### What you will do
According to the blog post on video analysis using deep learning, which network is used in Paper 1 as the CNN encoder to extract features from the set of frames?

### Passage provided
-=-=-

"No one is harder on a talented person than the person themselves" - Linda Wilkinson ; "Trust your guts and don't follow the herd" ; "Validate direction not destination" ;

December 01, 2018

Day #157 - Video Analysis using Deep Learning - Research papers - Action Recognition

Paper 1 - Action Classification and Highlighting in Videos

Limitation of RNN is the inability to backpropagate error through long-range temporal interval (a problem known as vanishing gradient effect)

Key Summary notes from paper
  • End-to-end encoder-decoder LSTM framework with the built-in attention mechanism, LSTM decoder is equipped with an attention/alignment model
  • Encodes a video into a temporal sequence of visual representations and chooses an adaptively wighted subset of that sequence for prediction
  • Classify actions and highlight frames associated with the action
Implementation Learnings
  • CNN Encoder - Set of frames passed to extract features, VGGNet used in this case
  • Action Model - Feedforward network plus LSTM Decoder
Real World Implementation Article - Video Analysis to Detect Suspicious Activity Based on Deep Learning

Key Summary
  • Use Transfer Learning to extract features
  • Pass the data to new RNN
  • Perform Classification on it
Key Lessons
  • Extract frames from video
  • Use Inception network to generate features
  • Set of 15 frames used to compute action and aggregate value
  • Pass the 15 frames value to RNN (LSTM)

-=-=-

### Source material

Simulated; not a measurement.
{"formula": "CsPtS2", "space_group": "Cmcm", "property": "band gap", "method": {"name": "HSE06, without phonons or spin–orbit coupling", "program": "dft", "known_error": "We have no test on such magnets, and in our tests on 44 magnetic insulators of 3d metals HSE06 missed the measured gap by 0.7 eV on average."}, "notes": ["Whether the gap is direct is judged in the zone of the magnetic cell, which is twice as large as the crystal's primitive cell and folds its bands.", "Spin–orbit coupling, which is left out, may change this gap.", "The remaining notes are on the crystal's structure and ground state.", "r²SCAN+rVV10 can choose the wrong magnetic order, or give one to a crystal that really has none."], "caution": "Some of these results are doubtful; see the notes after them.", "structure": {"cell": {"a": 6.185, "b": 13.271, "c": 6.939}, "sites": [["Cs", "4c", 0, 0.1574, 0.25], ["Pt", "4c", 0, 0.4986, 0.25], ["S", "8f", 0, 0.3861, 0.5018]], "relaxed_in": "r²SCAN+rVV10", "starting_structure": "a calculated one from the Alexandria database"}, "values": {"band_gap_eV": 0.79, "gap_type": "indirect, but nearly direct", "least_direct_gap_eV": 0.82, "band_gap_with_spin_orbit_eV": null, "sizes_of_the_largest_moments_within_atomic_spheres_μB": {"Pt": 0.27, "S": 0.21}}, "ground_state": {"method": "r²SCAN+rVV10", "program": "dft", "energy_above_hull_meV_per_atom": 151, "band_gap_eV": 0.27, "band_gap_with_spin_orbit_eV": 0.25, "magnetic_order": "antiferromagnetic"}, "notes_on_the_results": {"notes": ["HSE06 can hold up moments and open a false gap in a compound of a 4d or 5d metal that is really a metal, as many ruthenates and molybdates are.", "HSE06 with spin–orbit coupling isn't set up here for magnets. The change that the coupling makes in r²SCAN+rVV10 would leave a gap of 0.77 eV, but what it does to this partly filled shell there needn't hold in HSE06.", "The remaining notes are on the crystal's structure and ground state.", "In its magnetic order, a distortion strains the crystal by up to 0.3% and shifts atoms by up to 0.03 Å, which is averaged out in the structure that is given."]}, "run_times": {"this_property": ["HSE06 single point with band energies, 4 runs (16 atoms, 24 k-points, spin-polarised): from 10 min (bands at 10 k-points) to 17 min (bands at 17 k-points) on 32 vCPUs (Intel Xeon), summing to 57 min.", "PBEsol+U single point (16 atoms, 12 k-points, spin-polarised): 16 s on 4 vCPUs (Intel Xeon).", "HSE06 single point (16 atoms, 24 k-points, spin-polarised): 65 s on 32 vCPUs (Intel Xeon).", "Together these used 31 vCPU-hours."]}}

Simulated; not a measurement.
{"formula": "Nb8Ru", "space_group": "I4/mmm", "property": "Bader charges", "method": {"name": "r²SCAN, with Bader's analysis of the density", "program": "our DFT code", "known_error": "In our tests on over 100 crystals, our DFT code's and VASP's mean charges of an element differed by 0.01 e in the median, and by about 0.3 e at most, in perchlorates, where our DFT code's match a calculation with all the electrons."}, "notes": ["Sites are numbered by element in the order of the structure's list, and are given only where an element's atoms differ by 0.05 e or more.", "A Bader charge is not an oxidation state: in a salt it's usually smaller, and in an alloy it also counts how the atoms share the space.", "Our own script averages the atoms' charges, and gives any maximum of the density on a bond between two like atoms of a non-metal or metalloid to those atoms.", "Electrons between the atoms, as in an electride, count as an atom's unless the density has a maximum there."], "structure": {"cell": {"a": 9.788, "c": 3.273}, "sites": [["Nb", "8h", 0.3374, 0.3374, 0], ["Nb", "8i", 0.3309, 0, 0], ["Ru", "2a", 0, 0, 0]], "relaxed_in": "r²SCAN", "starting_structure": "a calculated one from the Open Quantum Materials Database"}, "values": {"mean_charges_e": {"Nb": 0.17, "Ru": -1.35}, "charges_of_unlike_sites_e": {"Nb1": 0.27, "Nb2": 0.06}, "mean_basin_volumes_Å3": {"Nb": 17.1, "Ru": 20.1}}, "ground_state": {"method": "r²SCAN", "program": "our DFT code", "energy_above_hull_meV_per_atom": 0, "magnetic_order": "none"}, "run_times": {"this_property": ["Our DFT code, r²SCAN single point with Bader charges (9 atoms, 648 k-points): 25 s on 4 vCPUs (AMD EPYC)."]}}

-=-=-

### Your solution
VGGNet